→ Task
The answer must consist of every line in the data below that holds the word "Pnma".

→ Records from a data collection
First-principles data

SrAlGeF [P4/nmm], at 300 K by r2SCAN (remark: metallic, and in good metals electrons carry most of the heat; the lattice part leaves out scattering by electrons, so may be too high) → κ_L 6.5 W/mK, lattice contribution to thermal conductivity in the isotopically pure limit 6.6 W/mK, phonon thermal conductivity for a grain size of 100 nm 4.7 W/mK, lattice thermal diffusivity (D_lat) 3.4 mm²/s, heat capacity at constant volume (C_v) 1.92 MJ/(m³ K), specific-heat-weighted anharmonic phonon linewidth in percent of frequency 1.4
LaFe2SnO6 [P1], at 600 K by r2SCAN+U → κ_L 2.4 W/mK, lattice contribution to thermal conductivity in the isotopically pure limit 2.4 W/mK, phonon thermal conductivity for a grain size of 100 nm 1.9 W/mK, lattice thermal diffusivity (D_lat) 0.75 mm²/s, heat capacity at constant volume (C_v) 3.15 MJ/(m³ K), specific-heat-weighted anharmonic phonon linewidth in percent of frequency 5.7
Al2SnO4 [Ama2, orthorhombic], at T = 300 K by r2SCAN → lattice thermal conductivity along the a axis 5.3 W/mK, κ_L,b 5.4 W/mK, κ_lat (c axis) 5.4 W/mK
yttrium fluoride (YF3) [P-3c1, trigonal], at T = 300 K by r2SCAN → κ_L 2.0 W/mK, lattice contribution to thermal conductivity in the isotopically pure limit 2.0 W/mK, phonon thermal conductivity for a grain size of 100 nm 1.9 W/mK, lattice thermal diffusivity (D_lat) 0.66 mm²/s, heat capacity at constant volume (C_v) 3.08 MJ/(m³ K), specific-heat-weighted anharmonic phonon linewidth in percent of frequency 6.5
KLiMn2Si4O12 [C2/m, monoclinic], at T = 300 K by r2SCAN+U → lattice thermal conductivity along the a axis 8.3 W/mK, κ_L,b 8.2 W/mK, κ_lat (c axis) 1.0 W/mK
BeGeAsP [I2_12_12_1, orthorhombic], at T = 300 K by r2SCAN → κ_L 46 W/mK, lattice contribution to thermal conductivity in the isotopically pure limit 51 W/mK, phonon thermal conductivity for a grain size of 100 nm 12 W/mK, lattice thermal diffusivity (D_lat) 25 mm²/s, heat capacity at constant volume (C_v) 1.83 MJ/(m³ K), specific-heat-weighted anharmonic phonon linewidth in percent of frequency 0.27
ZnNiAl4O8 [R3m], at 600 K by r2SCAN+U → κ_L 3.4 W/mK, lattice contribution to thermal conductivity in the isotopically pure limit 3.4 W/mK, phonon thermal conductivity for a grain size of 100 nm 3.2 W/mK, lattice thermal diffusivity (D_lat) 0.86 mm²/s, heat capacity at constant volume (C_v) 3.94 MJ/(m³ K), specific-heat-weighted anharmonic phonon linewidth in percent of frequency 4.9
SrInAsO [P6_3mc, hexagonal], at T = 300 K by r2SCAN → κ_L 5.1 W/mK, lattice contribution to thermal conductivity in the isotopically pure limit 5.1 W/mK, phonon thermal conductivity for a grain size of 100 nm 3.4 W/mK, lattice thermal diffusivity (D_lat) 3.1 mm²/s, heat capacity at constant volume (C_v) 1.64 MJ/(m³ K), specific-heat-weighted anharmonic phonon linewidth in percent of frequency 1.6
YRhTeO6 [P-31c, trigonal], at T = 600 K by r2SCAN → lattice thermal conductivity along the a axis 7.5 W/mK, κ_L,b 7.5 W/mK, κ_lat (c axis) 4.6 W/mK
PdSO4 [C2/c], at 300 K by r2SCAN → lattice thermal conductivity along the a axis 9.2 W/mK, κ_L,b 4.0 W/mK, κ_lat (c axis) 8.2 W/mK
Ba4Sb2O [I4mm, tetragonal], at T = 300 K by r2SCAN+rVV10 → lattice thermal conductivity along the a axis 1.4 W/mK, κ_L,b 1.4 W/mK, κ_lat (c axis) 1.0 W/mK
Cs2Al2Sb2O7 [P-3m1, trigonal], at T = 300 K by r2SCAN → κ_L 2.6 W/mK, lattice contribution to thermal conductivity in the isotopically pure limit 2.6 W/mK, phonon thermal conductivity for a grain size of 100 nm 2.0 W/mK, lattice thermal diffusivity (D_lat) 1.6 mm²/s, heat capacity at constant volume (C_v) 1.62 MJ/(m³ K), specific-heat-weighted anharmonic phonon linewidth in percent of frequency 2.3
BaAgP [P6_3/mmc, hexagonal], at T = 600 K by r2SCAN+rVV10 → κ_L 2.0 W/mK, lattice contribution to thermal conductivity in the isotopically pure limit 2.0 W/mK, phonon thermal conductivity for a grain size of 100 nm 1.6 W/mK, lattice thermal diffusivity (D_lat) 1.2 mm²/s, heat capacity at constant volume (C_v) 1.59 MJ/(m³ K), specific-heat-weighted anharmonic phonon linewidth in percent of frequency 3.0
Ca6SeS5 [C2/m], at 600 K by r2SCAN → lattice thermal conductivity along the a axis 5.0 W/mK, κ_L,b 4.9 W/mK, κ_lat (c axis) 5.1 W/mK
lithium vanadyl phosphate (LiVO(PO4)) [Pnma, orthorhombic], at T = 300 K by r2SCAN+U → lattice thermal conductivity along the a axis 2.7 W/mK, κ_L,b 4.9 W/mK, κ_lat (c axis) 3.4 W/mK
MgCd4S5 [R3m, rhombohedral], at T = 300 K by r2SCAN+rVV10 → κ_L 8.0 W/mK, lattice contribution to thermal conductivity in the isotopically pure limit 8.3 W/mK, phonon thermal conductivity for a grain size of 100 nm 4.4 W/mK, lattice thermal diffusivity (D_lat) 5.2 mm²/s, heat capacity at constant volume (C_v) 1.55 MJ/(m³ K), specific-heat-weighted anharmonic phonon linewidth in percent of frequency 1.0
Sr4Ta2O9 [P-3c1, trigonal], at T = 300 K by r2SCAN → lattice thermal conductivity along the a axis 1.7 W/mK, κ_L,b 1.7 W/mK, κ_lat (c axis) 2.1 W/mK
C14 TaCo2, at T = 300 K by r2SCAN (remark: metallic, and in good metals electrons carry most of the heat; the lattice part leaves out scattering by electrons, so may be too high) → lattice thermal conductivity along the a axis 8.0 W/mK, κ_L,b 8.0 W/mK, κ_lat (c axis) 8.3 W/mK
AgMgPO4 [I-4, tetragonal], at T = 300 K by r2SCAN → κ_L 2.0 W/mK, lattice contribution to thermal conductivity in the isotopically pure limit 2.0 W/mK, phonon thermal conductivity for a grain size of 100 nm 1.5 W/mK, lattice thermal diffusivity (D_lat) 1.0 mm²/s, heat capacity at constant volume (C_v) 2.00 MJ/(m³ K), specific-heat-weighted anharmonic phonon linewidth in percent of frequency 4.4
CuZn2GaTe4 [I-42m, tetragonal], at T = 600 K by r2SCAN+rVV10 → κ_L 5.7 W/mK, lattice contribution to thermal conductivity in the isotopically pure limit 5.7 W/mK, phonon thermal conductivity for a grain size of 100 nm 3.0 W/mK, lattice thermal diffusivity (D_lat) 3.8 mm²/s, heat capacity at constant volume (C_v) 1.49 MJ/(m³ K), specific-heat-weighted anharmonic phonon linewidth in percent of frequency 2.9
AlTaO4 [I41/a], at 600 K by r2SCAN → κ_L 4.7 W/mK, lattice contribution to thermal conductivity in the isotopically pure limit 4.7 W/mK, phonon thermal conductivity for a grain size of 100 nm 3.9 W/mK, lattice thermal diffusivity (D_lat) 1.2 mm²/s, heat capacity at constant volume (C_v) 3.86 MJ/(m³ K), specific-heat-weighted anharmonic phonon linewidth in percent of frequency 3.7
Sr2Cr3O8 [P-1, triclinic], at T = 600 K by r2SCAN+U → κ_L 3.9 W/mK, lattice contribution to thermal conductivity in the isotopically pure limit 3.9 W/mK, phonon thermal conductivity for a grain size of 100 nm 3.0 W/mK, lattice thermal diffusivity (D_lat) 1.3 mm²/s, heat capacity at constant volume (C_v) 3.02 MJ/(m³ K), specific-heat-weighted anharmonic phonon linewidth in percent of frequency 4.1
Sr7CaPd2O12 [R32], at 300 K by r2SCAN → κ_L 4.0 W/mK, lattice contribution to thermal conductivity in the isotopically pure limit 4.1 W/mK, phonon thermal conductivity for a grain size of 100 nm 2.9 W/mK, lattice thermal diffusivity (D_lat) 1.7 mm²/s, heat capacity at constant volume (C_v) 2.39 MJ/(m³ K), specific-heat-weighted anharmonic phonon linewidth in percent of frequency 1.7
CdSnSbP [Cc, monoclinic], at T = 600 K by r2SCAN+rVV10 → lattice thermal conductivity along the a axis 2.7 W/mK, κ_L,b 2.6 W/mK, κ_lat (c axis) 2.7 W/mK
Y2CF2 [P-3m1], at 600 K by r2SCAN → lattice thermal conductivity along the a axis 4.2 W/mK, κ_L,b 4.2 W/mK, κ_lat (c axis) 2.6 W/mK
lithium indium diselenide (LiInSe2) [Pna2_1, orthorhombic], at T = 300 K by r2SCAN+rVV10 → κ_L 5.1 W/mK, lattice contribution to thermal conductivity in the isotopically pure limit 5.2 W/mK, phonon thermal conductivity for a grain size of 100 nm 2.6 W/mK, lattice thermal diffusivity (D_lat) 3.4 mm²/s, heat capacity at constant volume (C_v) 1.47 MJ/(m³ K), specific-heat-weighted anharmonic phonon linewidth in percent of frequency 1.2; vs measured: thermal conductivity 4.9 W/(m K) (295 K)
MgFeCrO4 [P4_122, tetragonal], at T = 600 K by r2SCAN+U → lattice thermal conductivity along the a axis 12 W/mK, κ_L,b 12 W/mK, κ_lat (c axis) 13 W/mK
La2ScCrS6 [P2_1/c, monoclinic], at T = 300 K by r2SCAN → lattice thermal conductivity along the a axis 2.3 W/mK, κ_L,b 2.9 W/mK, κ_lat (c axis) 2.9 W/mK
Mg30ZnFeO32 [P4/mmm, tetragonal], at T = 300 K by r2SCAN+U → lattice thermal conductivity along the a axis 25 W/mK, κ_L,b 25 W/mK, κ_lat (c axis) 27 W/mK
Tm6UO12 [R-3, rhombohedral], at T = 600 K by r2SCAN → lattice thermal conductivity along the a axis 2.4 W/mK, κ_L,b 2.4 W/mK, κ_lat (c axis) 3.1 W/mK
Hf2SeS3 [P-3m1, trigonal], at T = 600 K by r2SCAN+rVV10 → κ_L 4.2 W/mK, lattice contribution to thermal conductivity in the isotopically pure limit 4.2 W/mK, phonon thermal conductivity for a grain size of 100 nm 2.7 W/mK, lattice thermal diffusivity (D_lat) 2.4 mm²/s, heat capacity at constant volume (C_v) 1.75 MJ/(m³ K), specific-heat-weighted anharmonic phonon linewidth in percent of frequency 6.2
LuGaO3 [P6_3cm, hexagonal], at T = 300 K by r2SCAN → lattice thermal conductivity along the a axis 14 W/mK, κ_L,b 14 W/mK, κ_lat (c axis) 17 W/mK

* * *

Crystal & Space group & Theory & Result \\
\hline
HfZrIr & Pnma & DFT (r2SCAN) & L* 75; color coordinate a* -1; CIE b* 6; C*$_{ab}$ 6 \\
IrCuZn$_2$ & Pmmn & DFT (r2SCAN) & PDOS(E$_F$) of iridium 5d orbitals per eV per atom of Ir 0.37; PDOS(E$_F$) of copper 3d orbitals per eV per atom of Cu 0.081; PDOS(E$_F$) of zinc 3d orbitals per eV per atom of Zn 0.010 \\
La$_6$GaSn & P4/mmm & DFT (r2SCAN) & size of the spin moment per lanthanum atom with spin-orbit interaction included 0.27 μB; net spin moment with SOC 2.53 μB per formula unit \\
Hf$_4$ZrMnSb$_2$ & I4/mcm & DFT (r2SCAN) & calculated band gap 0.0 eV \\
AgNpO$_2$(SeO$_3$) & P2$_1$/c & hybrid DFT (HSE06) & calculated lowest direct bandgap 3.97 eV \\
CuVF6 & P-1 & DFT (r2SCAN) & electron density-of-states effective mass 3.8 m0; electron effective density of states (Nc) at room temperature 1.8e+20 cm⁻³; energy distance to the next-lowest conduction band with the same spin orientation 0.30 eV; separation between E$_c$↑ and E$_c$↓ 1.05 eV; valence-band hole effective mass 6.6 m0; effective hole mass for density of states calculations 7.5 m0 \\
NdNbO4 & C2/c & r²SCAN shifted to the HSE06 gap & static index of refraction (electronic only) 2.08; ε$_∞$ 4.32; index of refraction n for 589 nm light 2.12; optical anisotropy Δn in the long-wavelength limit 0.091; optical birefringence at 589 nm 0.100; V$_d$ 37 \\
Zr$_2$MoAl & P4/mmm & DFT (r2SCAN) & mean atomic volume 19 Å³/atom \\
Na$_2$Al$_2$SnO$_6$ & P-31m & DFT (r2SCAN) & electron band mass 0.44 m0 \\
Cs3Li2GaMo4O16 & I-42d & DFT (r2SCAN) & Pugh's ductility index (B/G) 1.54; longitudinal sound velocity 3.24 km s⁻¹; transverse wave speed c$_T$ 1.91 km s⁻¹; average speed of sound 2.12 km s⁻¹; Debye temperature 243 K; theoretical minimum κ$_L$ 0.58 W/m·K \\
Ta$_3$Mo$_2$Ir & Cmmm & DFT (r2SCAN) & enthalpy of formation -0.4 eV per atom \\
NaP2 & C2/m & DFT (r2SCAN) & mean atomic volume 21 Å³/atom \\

→ Final answer
lithium vanadyl phosphate (LiVO(PO4)) [Pnma, orthorhombic], at T = 300 K by r2SCAN+U → lattice thermal conductivity along the a axis 2.7 W/mK, κ_L,b 4.9 W/mK, κ_lat (c axis) 3.4 W/mK
HfZrIr & Pnma & DFT (r2SCAN) & L* 75; color coordinate a* -1; CIE b* 6; C*$_{ab}$ 6 \\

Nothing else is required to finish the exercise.